D’s Super Diet Bread

Based on the ezekiel bread recipe, this is the bread I make for D as part of his healthy eating plan. It produces a heavy, dense bread with a slightly peppery, nutty flavour and is just delicious spread with mashed avocado, fresh sliced tomato and some cottage cheese for breakfast. YUM!
- 1 cup lukewarm water
- 1 tablespoon olive oil
- 3 tablespoons honey
- ¼ cup cooked, mashed lentils, tightly packed
- 2 cups wholemeal flour
- ½ cup oat flour
- 2 tablespoons millet flour
- ¼ cup soy flour
- 1 tablespoon rye flour
- 1 teaspoon sea salt flakes
- 1 x 7g sachet active dry yeast
- Attach the dough hook to your kitchen mixer. Add all the dry ingredients except the yeast to the bowl and then make a well in the centre.

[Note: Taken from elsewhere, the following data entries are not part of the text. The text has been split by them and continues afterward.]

DFT results

orthorhombic Ga<sub>2</sub>TeSe in #46; LDA; volume: 23.6 Å³/atom
monoclinic ScB<sub>3</sub>N<sub>4</sub> in #8; HSE06; computed band gap: 2.39 eV
orthorhombic W<sub>2</sub>IrRh<sub>3</sub>Al<sub>2</sub> in #63; PET-OMAD-S (machine-learned potential); energy of formation: -0.60 eV/atom
B2 VRu, under 16 GPa; HISS; computed band gap: 0.00 eV; vs experiment: VRu (CsCl type, Pm-3m) at ambient pressure: band gap = 0 eV (a metal, no gap)
In4Ga2P3As3 in P3m1; HSE06; mean electron mass: 0.07 m_e
orthorhombic MgLaPtIn<sub>3</sub> in #51; PBEsol; computed band gap: 0.00 eV
tetragonal Ba<sub>2</sub>ScSnO<sub>6</sub> in #123, ordered P4/mmm structure with 67% unlike-atom pairs; r2SCAN; volume: 14.4 Å³/atom
cubic Ir<sub>2</sub>HgGa in #225; PET-MAD-S 1.6 (machine-learned potential) (remark: without LO-TO splitting); top optical phonon: 171 cm-1
MnFeCo2Pb2 in Pmc21; r2SCAN; net moment: 1.52 μB/atom
monoclinic Ga<sub>2</sub>Al<sub>3</sub>AsSb<sub>4</sub> in #8; HSE06; shortest distance from Sb to its first shell of neighbours: 2.644 Å; longest distance from Sb to its first shell of neighbours: 2.677 Å
orpiment (As<sub>2</sub>S<sub>3</sub>) in #14, -1.2% strain applied along the [001] axis; rev-vdW-DF2; volume: 22.6 Å³/atom; vs experiment: unstrained As2S3 (P21/c): volume = 23.14 Å³/atom (diffraction)
orthorhombic SrNiPb<sub>2</sub> in #63; r2SCAN; lattice constant a: 4.789 Å; lattice constant b: 18.71 Å; lattice constant c: 4.765 Å; density: 8.722 g/cm³; mean distance to the nearest neighbour: 2.822 Å; shortest distance from Sr to its first shell of neighbours: 3.545 Å
L12 YPd<sub>3</sub> in #221; r2SCAN; volume: 17.2 Å³/atom; vs experiment: volume = 16.89 Å³/atom (diffraction)
rhombohedral NbS<sub>2</sub> in #166, -3% strain applied along the [11-20] axis; r²SCAN+rVV10; volume: 19.7 Å³/atom
monoclinic C<sub>13</sub>H<sub>11</sub>Br<sub>2</sub>N<sub>2</sub>Sb in #8, +1.6% (001) biaxial strain; r2SCAN; volume: 13.3 Å³/atom; vs experiment: unstrained C13H11Br2N2Sb (Cm): volume = 12.23 Å³/atom (120 K, diffraction)
hexagonal Pd<sub>2</sub>Si, -1% (10-10) biaxial strain; HSE06; computed band gap: 0.00 eV; vs experiment: unstrained Pd2Si (P-62m): band gap = 0 eV (a metal, no gap)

Sc4SiN3 (P63/mmc) / r2SCAN+rVV10 / shear modulus: 127 GPa / Young's modulus: 304 GPa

DFT results

According to HISS, Sb$_6$Se$_4$Te$_5$ (C2/m) has a calculated E$_g$ of 0.3 eV.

DFT results

1. Ca2Sb2O7 (Fd-3m): r²SCAN+rVV10 calculated direct band gap 0.65 eV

DFT results

double perovskite Ca$_2$InO$_6$Os, $\mathrm{Ca_{In}}$[0] center, 40-atom supercell, referenced to the pure elements by PBEsol (remark: not the ground state) => defect formation energy -3.03 eV
CoFe$_2$Pt(1 0 0) surface (I$\bar{4}$m2), 5.4 Å slab by HISS (remark: doubtful: the cells may be in different spin or electronic states, so their differences needn't come from the stated change) => density of states within about 0.2 eV of the Fermi level 0.212 states/eV per atom, spin polarisation near the Fermi level -0.88 %, largest spin moment on one atom 3.476 μB
In$_3$NP$_2$ (P3m1), $\mathrm{V_{N}}$[0] center (site 2 of 2), 36-atom supercell, referenced to the pure elements by r²SCAN => defect formation energy 0.73 eV
Co$_2$HfIn$_2$Ni$_2$Zr (P$\bar{4}$m2) by BEEF-vdW => net moment 0.25 μB per atom
RuAl2 (I4/mmm) by HSE06 => calculated widest gap near the Fermi level 0.466 eV, calculated gap between filled and empty levels 0.466 eV [experimental value: RuAl2 (Fddd): band gap 0.3 eV (polycrystal, 95% dense, Arrhenius fit of resistivity above 500 K)]
Ag$_2$BeSe$_4$Sn(1 0 0) surface (I$\bar{4}$), 14.7 Å slab by r²SCAN => calculated band gap 0.00 eV
Sr3SiO5 (P4/ncc), Bi substituting for Sr (6-fold site), 1 in 12 by PBEsol+D3(BJ) => calculated widest gap near the Fermi level 1.971 eV, calculated gap between filled and empty levels 0.618 eV
SrAuSbTe3 (P21/m), (010) surface, 6.6 Å film by HSE12 => electron affinity 3.53 eV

- Add the water, olive oil, honey and yeast and then mix on low speed until all ingredients are combined.
- Add the mashed lentils and mix on medium-high speed until the dough forms a tight ball. If the dough is too wet, add some more rye flour. If it is too dry, add some more water, one tablespoon at a time. The dough should be firm but elastic and somewhat moist.
- Transfer the dough to a lightly oiled bowl and cover with plastic wrap. Allow to rise for 1 ½ hours.
- Turn the dough out onto a lightly floured surface and knock the air out and then shape the dough (I make two smallish round loaves).
- Transfer the loaf/loaves to an oiled/floured baking tray and cover with a damp teal towel. Allow to rise for 45 minutes.
- Bake for 45 minutes to an hour in a preheated oven at 190 degrees Celsius.